Soon, the NBL faced a rival league. The Basketball Association of America (BAA) was established in 1946. The BAA was largely located in major eastern cities and most BAA franchise owners also owned hockey teams. They sought to move into basketball to keep their arenas filled on nights when the hockey team was on the road.
But a paradox emerged. The BAA possessed large arenas in major markets. The NBL, however, had the top star players of the game. The solution was clear. The BAA lured four NBL franchises to its league for the 1948-49 season, including the Royals.

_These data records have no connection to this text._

compound	symmetry	system	method	remark	result
Sn₂Sb₃Ru₃Au	C2/m	-	ML-r²SCAN	-	bulk elastic modulus 134 GPa
Al₆SiTe₃O₂₀	Cmmm	-	ML-r²SCAN	-	bulk elastic modulus 230 GPa
a-Zr₀.₅₃C₀.₀₇H₀.₄ (2.213 g/cm3)	-	-	ML-r²SCAN+rVV10	a learned potential made the glass	E 111 GPa
Sb₃Be/a-ZrO₂ gate stack, with 4.5 O/nm² at the interface	-	-	ML-r²SCAN	a learned potential made the glass; this method failed a lab check	effective work function 4.26 eV
Ga(010)/WO₃(1̄01) (monoclinic tungsten trioxide structure) stack	-	-	ML-r²SCAN+rVV10 with HSE06 band edges	-	electron barrier height -0.12 eV
BaSrCuZn	R3m	neutral Cu vacancy defect (VCu), Cu-rich regime	ML-r²SCAN+rVV10	-	energy of formation 0.34 eV
NiAs(101̄0) on a Sm₂O₂S(011̄1) substrate	-	-	ML-r²SCAN+rVV10 with HSE06 band edges	this method failed a lab check; 4f levels left out	electron barrier height 1.98 eV
Sr3Sc2O5Te	P4/mmm	-	ML-r²SCAN	-	hole effective mass 0.77 mₑ
AlCd₂HgF₉	P3̄1m	-	ML-r²SCAN	-	static relative permittivity 8.0
Ba2NbMoN5	Cmc21	-	ML-r²SCAN and r²SCAN+rVV10	-	optical dielectric constant 6.75
Sc₁₁Ga₁₁Fe₂O₃₆ (1 1 1) surface	C2/m	-	ML-r²SCAN+rVV10	-	surface energy 1.52 J m⁻²
GeTeSe	I2₁2₁2₁	absolute temperature 300 K	ML-r²SCAN+rVV10	-	lattice thermal conductivity κ_l in the absence of isotopic disorder 1.87 W/(m K)
Sn (tin)	I4₁/amd	dilute solid solution of arsenic	ML-r²SCAN	-	ΔH_sol (elemental solute reference) 0.23 eV
Al₃Os/a-Al₂O₃ gate stack	-	-	ML-r²SCAN	a learned potential made the glass	work of separation with slabs frozen at the interface geometry 1.77 J m⁻²
Pb₀.₅Sr₀.₅SnO₃–Sr₀.₅Pb₀.₅Zr₀.₇₅Ti₀.₂₅O₃ heterointerface (substrate: SrTiO₃(001))	-	-	an ML model of a dielectric-dependent hybrid+SOC	this method failed a lab check	band offset VBM(Sr₀.₅Pb₀.₅SnO₃) − VBM(Sr₀.₅Pb₀.₅Zr₀.₇₅Ti₀.₂₅O₃) -0.33 eV
PtSb/4H-SiC(0001)	-	-	ML-r²SCAN with HSE06 band edges	this method failed a lab check	electron barrier height 1.59 eV
a-Ga₀.₀₆As₀.₃₈Te₀.₄₃Se₀.₁₃	-	-	ML-HSE06	a learned potential made the glass	estimated E_g excluding tail states 1.48 eV
Nb₆C₅/CdTe(110)	-	-	ML-r²SCAN with HSE06 band edges	this method failed a lab check	electron barrier height 0.04 eV
Ir₂P/6H-SiC(0001)	-	-	ML-r²SCAN with HSE06 band edges	this method failed a lab check	electron barrier height 1.38 eV
amorphous Al52Si28La20 oxide	-	-	an ML model of a learned potential	-	density 3.53 g/cm3
Fm-3m Rh(110) on P63/mmc Ti2AlC(0001)	-	-	ML-r²SCAN+rVV10	this method failed a lab check	separation work 5.76 J m⁻²
amorphous Zr41P24B19Sr16 oxide	-	-	ML-r²SCAN+rVV10	a learned potential made the glass	E 74 GPa
a-B₀.₅₉Al₀.₁₈Si₀.₁₆Ba₀.₀₇O₁.₅₄₅	-	-	ML-r²SCAN	a learned potential made the glass	static relative permittivity ε_r 5.05
K₁₄PbSe₁₇	F4̄3m	-	ML-r²SCAN	-	shear modulus G 8.8 GPa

Finally, the two leagues agreed to a merger. The resulting National Basketball Association (NBA) was founded on August 3, 1949.
With the merger, the two leagues combined their strengths, putting big stars in front of audiences in larger venues. The old NBL teams dominated the new NBA. The first six NBA championship titles were claimed by three former NBL teams—the Minneapolis (now L.A.) Lakers, the Syracuse Nationals (now Philadelphia ‘76ers), and the Rochester Royals (now Sacramento Kings).
The Royals won the NBA title in the 1950-51 season. The deciding Game 7 was played at home, in Rochester, on 21 April 1951, and the Royals beat the Knicks by four points, 79-75, to claim the series. This remains the only NBA title in franchise history.
The NBA achieved the milestones of major league legitimacy—including permanent racial integration in 1950, its first national television contract in 1952, and the introduction of the 24-second shot clock to speed up play in 1954—with national coverages of teams in large markets with high athletic quality.